The Daily Valdemar No. 52: May 4



Valdemar Andersen, sketch for Mylund Church, 1926.
Shown with permission from The Centre for Maps, Prints and Photographs, The Royal Library.
I apologize for the poor quality of the photo; it was taken by me for study purposes.



Today marks the 75th anniversary of the liberation of Denmark at the end of World War 2. Valdemar Andersen did not live to experience the war, but while we are about to place candles in the windows to mark the return of the light, we may ask how Valdemar would define freedom? 

The window seen from the altar. (Photo: LCL)
In fact we do not even need to pose the question. To Valdemar his family was everything. They were his life and inspiration and the closest he as a non-religious human came to the sacred.
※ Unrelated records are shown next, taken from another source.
Computed values

With RPBE//rev-vdW-DF2, we obtain for CNC(CH2)NC* → CH2CNC* + CN* on Ru(0001) with 3.9 CN/nm² preadsorbed (1.02 nm² of surface per periodic cell) (remark: the layer rearranges into a higher form than its reference, and a lower one may exist) an activation energy (E_a) relative to the adsorbed reactant state of 1.13 eV and a reverse E_a relative to isolated adsorbed products of 0.57 eV.
With optB88-vdW//rev-vdW-DF2, we obtain for the dissociation of adsorbed CH3C(C)O into adsorbed CH2C(C)O and H on Mo(321) (remark: the same calculation in rev-vdW-DF2 missed its lab check) an activation energy (E_a) relative to the adsorbed reactant state of 0.66 eV.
{"formula": "MgTiCu4In2", "sg": "P4/mmm", "case": "In_Cu[0], 32-atom supercell", "xc": "HSE06", "mean density of states in a window of roughly ±0.4 eV centred on EF [states/eV per atom]": 0.262}
{"formula": "HfNi4Si2", "sg": "P42/mnm", "case": "Hf_Ni[0], 28-atom supercell", "xc": "r²SCAN+rVV10", "mean density of states in a window of roughly ±0.4 eV centred on EF [states/eV per atom]": 0.654}
{"formula": "TaNb2Mo5", "sg": "I4/mmm", "case": "Hf substituting for Nb, 1 in 8", "xc": "HSE06", "mean density of states in a window of roughly ±0.4 eV centred on EF [states/eV per atom]": 0.503}
{"formula": "β-ZrSi", "sg": "Cmcm", "case": "Ga substituting for Si, 1 in 12", "xc": "rev-vdW-DF2", "mean density of states in a window of roughly ±0.4 eV centred on EF [states/eV per atom]": 0.324}
{"formula": "MoPtNi4", "sg": "F-43m", "case": "Mo_Ni[0], 24-atom supercell", "xc": "HISS", "mean density of states in a window of roughly ±0.4 eV centred on EF [states/eV per atom]": 0.504}
{"formula": "Zr4Bi3", "sg": "I-43d", "case": "V_Zr[0], 28-atom supercell", "xc": "HSE12s", "mean density of states in a window of roughly ±0.4 eV centred on EF [states/eV per atom]": 0.639}
{"formula": "ScMnAlS4", "sg": "Imma", "case": "Sc_Mn[0], 28-atom supercell", "xc": "PBEsol", "remark": "doubtful: the moment doesn't fit the electron count, so bands are partly filled on this k-mesh", "mean density of states in a window of roughly ±0.4 eV centred on EF [states/eV per atom]": 0.189, "spin polarization around the Fermi energy [%]": -1.47, "total spin moment ms of the cell [μ_B]": 4.821, "largest local magnetic moment (spin contribution) [μ_B]": 4.156}
{"formula": "Pd6InSb", "sg": "P-6m2", "xc": "r2SCAN", "mean density of states in a window of roughly ±0.4 eV centred on EF [states/eV per atom]": 0.396}
{"formula": "Na4TcO5", "sg": "I4", "case": "V_Na[0], 30-atom supercell", "xc": "AM05", "mean density of states in a window of roughly ±0.4 eV centred on EF [states/eV per atom]": 0.444}
{"formula": "CoAlSi", "sg": "F-43m", "case": "Ga_Co, 1 out of 8", "xc": "LDA", "mean density of states in a window of roughly ±0.4 eV centred on EF [states/eV per atom]": 0.520}
{"formula": "Hf3ZrSb2As2", "sg": "P3m1", "case": "As_i[0], 32-atom supercell", "xc": "HSE06", "mean density of states in a window of roughly ±0.4 eV centred on EF [states/eV per atom]": 0.315}
{"formula": "La2Rh5B4", "sg": "Fmmm", "case": "Co_Rh (site 1 of 3), 1 out of 15", "xc": "PBEsol", "mean density of states in a window of roughly ±0.4 eV centred on EF [states/eV per atom]": 0.362}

hexagonal gallium nitride, silicon substituting for nitrogen by DFT-r2SCAN -> distance from the Si atom to its nearest neighbour, Ga (charge 0) 2.20 Å, displacement of the Si atom from the lattice site (charge 0) 0.07 Å, distance from the Si atom to its nearest neighbour, Ga (charge -1) 2.16 Å, displacement of the Si atom from the lattice site (charge -1) 0.04 Å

Computed values

Within r2SCAN, Mg(NO₃)₃ (space group Cc) is found to have an elastic tensor component C46 of -6.5 GPa.
YPd₆P₄ (space group P6̄m2) was studied in r2SCAN (remark: elastically unstable), where its elastic tensor component C11 equals 141 GPa, its elastic tensor component C12 equals 165 GPa, its elastic tensor component C13 equals 111 GPa, its elastic tensor component C33 equals 200 GPa and its elastic tensor component C44 equals 21.3 GPa.
Mg₂Pt₃Al₂ (space group R3̄m) was studied in r2SCAN, where its elastic tensor component C11 equals 248 GPa, its elastic tensor component C12 equals 105 GPa, its elastic tensor component C13 equals 79.0 GPa, its elastic tensor component C33 equals 187 GPa, its elastic tensor component C44 equals 73.2 GPa and its elastic tensor component C14 equals 7.4 GPa.
C₇H₁₆NPSi (space group P2₁/m) was studied in r2SCAN+rVV10, where its elastic tensor component C11 equals 17.7 GPa, its elastic tensor component C12 equals 1.9 GPa, its elastic tensor component C13 equals 6.6 GPa, its elastic tensor component C22 equals 15.6 GPa, its elastic tensor component C23 equals 3.1 GPa and its elastic tensor component C33 equals 17.1 GPa.
Mn₂NiCuSb₂ (space group R3m) was studied in r2SCAN, where its elastic tensor component C11 equals 173 GPa, its elastic tensor component C12 equals 68.3 GPa, its elastic tensor component C13 equals 61.6 GPa, its elastic tensor component C33 equals 178 GPa, its elastic tensor component C44 equals 47.3 GPa and its elastic tensor component C14 equals -8.3 GPa.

When he was given the opportunity to create symbolic imagery for a new-built church - not one with a history of a 1000 years, but something to make his own within the realm of Christian iconography - and money was lacking so a solution had to be found - he created a rose window of one meter in diameter to be placed behind the altar. This is where the light floods in and the eye is lead up to it from across the cathedral-sized nave.

The sketch above is one in about four to get the details right, especially the outer red/blue ring. The black wash around it is there to help the architect Ejnar Packness to get a sense of the effect. Colour is solid on paper and hard to decipher, but Valdemar kept assuring Ejnar Packness that he should trust him; the effect would be right once the window was in place.

One aspect did not change through the process of getting every detail in place. The subject was his Juliane and their son Ib, and her features and his rounded back of the head are detectable in the church room. Ib was studying architecture at the Royal Academy by then, but to his father this was his life.